Textile collector Michel Biehn |
As a Festival fringe event, the theme of a dialogue between two types of media - textiles and paintings, is an appropriate one. While Lanzetta's paintings play with elements of patterns, the colourful embroidered and woven pieces from Biehn's collection show us something of the origins and development of those patterns in the Islamic world.
"I started to collect textiles about 30 years ago," says Michel Biehn. "I was at a dinner party with an historian who was preparing an exhibition on Kashmiri shawls. Suddenly doors opened up, and I realised there were all these stories (behind them) about trade, wars, and wealth. So I began to collect more."
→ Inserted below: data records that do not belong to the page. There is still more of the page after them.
Simulation summary

Sc$_4$CoSb (space group #15), neutral Sb$_{Sc}$ center (13-fold site), simulation box of 24 atoms by r2SCAN → displacement d$_{max}$ of the most displaced host atom 1.484 Å
Ta$_4$IrC$_2$ (space group #11), neutral V$_{Ta}$ center (15-fold site), simulation box of 28 atoms by r2SCAN → displacement d$_{max}$ of the most displaced host atom 0.082 Å
InTaOBr$_4$ (space group #1), neutral H$_{i}$ center, simulation box of 28 atoms by r²SCAN+rVV10 → displacement d$_{max}$ of the most displaced host atom 0.390 Å
KHO (space group #14), neutral Cu$_{i}$ center, simulation box of 24 atoms by HSE06 → displacement d$_{max}$ of the most displaced host atom 2.391 Å
SrNiSi$_2$ (space group #160), neutral Si$_{i}$ center, simulation box of 32 atoms by r2SCAN → displacement d$_{max}$ of the most displaced host atom 0.513 Å
NbCrPt$_6$ (space group #123), neutral O$_{i}$ center, simulation box of 32 atoms by r2SCAN → displacement d$_{max}$ of the most displaced host atom 0.358 Å
LaPdGaN (space group #129), neutral V$_{La}$ center, simulation box of 32 atoms by r2SCAN → displacement d$_{max}$ of the most displaced host atom 0.334 Å
rhombohedral UCaO$_4$, neutral F$_{i}$ center, simulation box of 24 atoms by PBEsol → displacement d$_{max}$ of the most displaced host atom 0.211 Å
Y$_3$Pt$_8$Cu (space group #1), neutral O$_{i}$ center, simulation box of 36 atoms by PBEsol → displacement d$_{max}$ of the most displaced host atom 1.340 Å
Au$_3$Sb$_2$ (space group #14), neutral Sb$_{i}$ center, simulation box of 30 atoms by PBEsol (remark: doubtful: the cell, or its vacuum, may be too small for this result) → displacement d$_{max}$ of the most displaced host atom 2.412 Å
LaZnGa3 (space group P-1), neutral Ga vacancy (5-fold site), 30-atom cell by r2SCAN → displacement d$_{max}$ of the most displaced host atom 0.202 Å
Ba$_3$InS$_4$Cl (space group #140), neutral Cl$_{S}$ center, simulation box of 36 atoms by r2SCAN → displacement d$_{max}$ of the most displaced host atom 0.265 Å
Si$_3$Ge$_2$Sn (space group #1), neutral V$_{Ge}$ center (next to 2 Ge and 2 Si), simulation box of 48 atoms by r2SCAN → displacement d$_{max}$ of the most displaced host atom 2.074 Å
HfZr3Al2C2 (space group P3m1), neutral Al interstitial, 32-atom cell by r2SCAN → displacement d$_{max}$ of the most displaced host atom 0.918 Å
Hf3PdNiAuAl3 (space group P3), neutral H interstitial, 27-atom cell by r2SCAN → displacement d$_{max}$ of the most displaced host atom 0.100 Å
InGaBP3 (space group Imm2), neutral Ga-on-P antisite (next to 2 B), 30-atom cell by r2SCAN → displacement d$_{max}$ of the most displaced host atom 0.291 Å
IrIn$_2$ (space group #225), neutral In$_{i}$ center, simulation box of 24 atoms by r2SCAN → displacement d$_{max}$ of the most displaced host atom 2.814 Å
Cd$_6$SSe$_2$Te$_3$ (space group #25), neutral Te$_{i}$ center, simulation box of 24 atoms by HSE06 → displacement d$_{max}$ of the most displaced host atom 1.401 Å
Mg$_4$ZrNb$_3$N$_8$ (space group #166), neutral N$_{i}$ center, simulation box of 32 atoms by r2SCAN → displacement d$_{max}$ of the most displaced host atom 0.885 Å
MnTiF6 (space group Fm-3m), neutral He interstitial, 32-atom cell by r2SCAN → displacement d$_{max}$ of the most displaced host atom 0.006 Å
Ag$_4$Al$_3$ (space group #160), neutral Ag$_{i}$ center, simulation box of 28 atoms by r2SCAN → displacement d$_{max}$ of the most displaced host atom 1.109 Å
RuRhAl$_{12}$ (space group #38), neutral N$_{i}$ center, simulation box of 28 atoms by PBEsol → displacement d$_{max}$ of the most displaced host atom 0.163 Å
AcMoGeO$_6$ (space group #149), neutral Mo$_{i}$ center, simulation box of 27 atoms by PBEsol → displacement d$_{max}$ of the most displaced host atom 0.257 Å
Pt$_5$Ag$_3$ (space group #8), neutral O$_{i}$ center, simulation box of 32 atoms by r2SCAN → displacement d$_{max}$ of the most displaced host atom 0.326 Å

Biehn says in those days textiles were not as valued as they are now, because they were seen as being part of the female realm.
His growing passion for collecting and dealing in textiles took him all over the planet, to Asia and the Middle East, until he had accumulated thousands of pieces. Then his house in Provence was filled with them.
"Textiles started in the East; in China around 3000 BC, with silk, indigo, block prints and weaving techniques. They spread across the Middle East to Europe, through Florence and Venice."
These days Biehn focuses on clothing. "I've sold all the pieces that could be used in a home and kept the costumes - the tunics, hats and veils. They speak of the people who wore them."
Of Seven Types of Terrain, Biehn says he is delighted with how well the show has come up.
"The pieces work very well together," he says. "Most of the textiles are Islamic. It is almost a rule that you have to allow mistakes (when they are being made), because perfection is only from God."
Seven Types of Terrain is on until June 18 at Galerie du Jardin des Biehn, 13 Akbat Sbaa, Douh, Fes Medina. Hear Michel Biehn and Margaret Lanzetta talk about the dialogue between their works tomorrow night (Wednesday) from 6pm.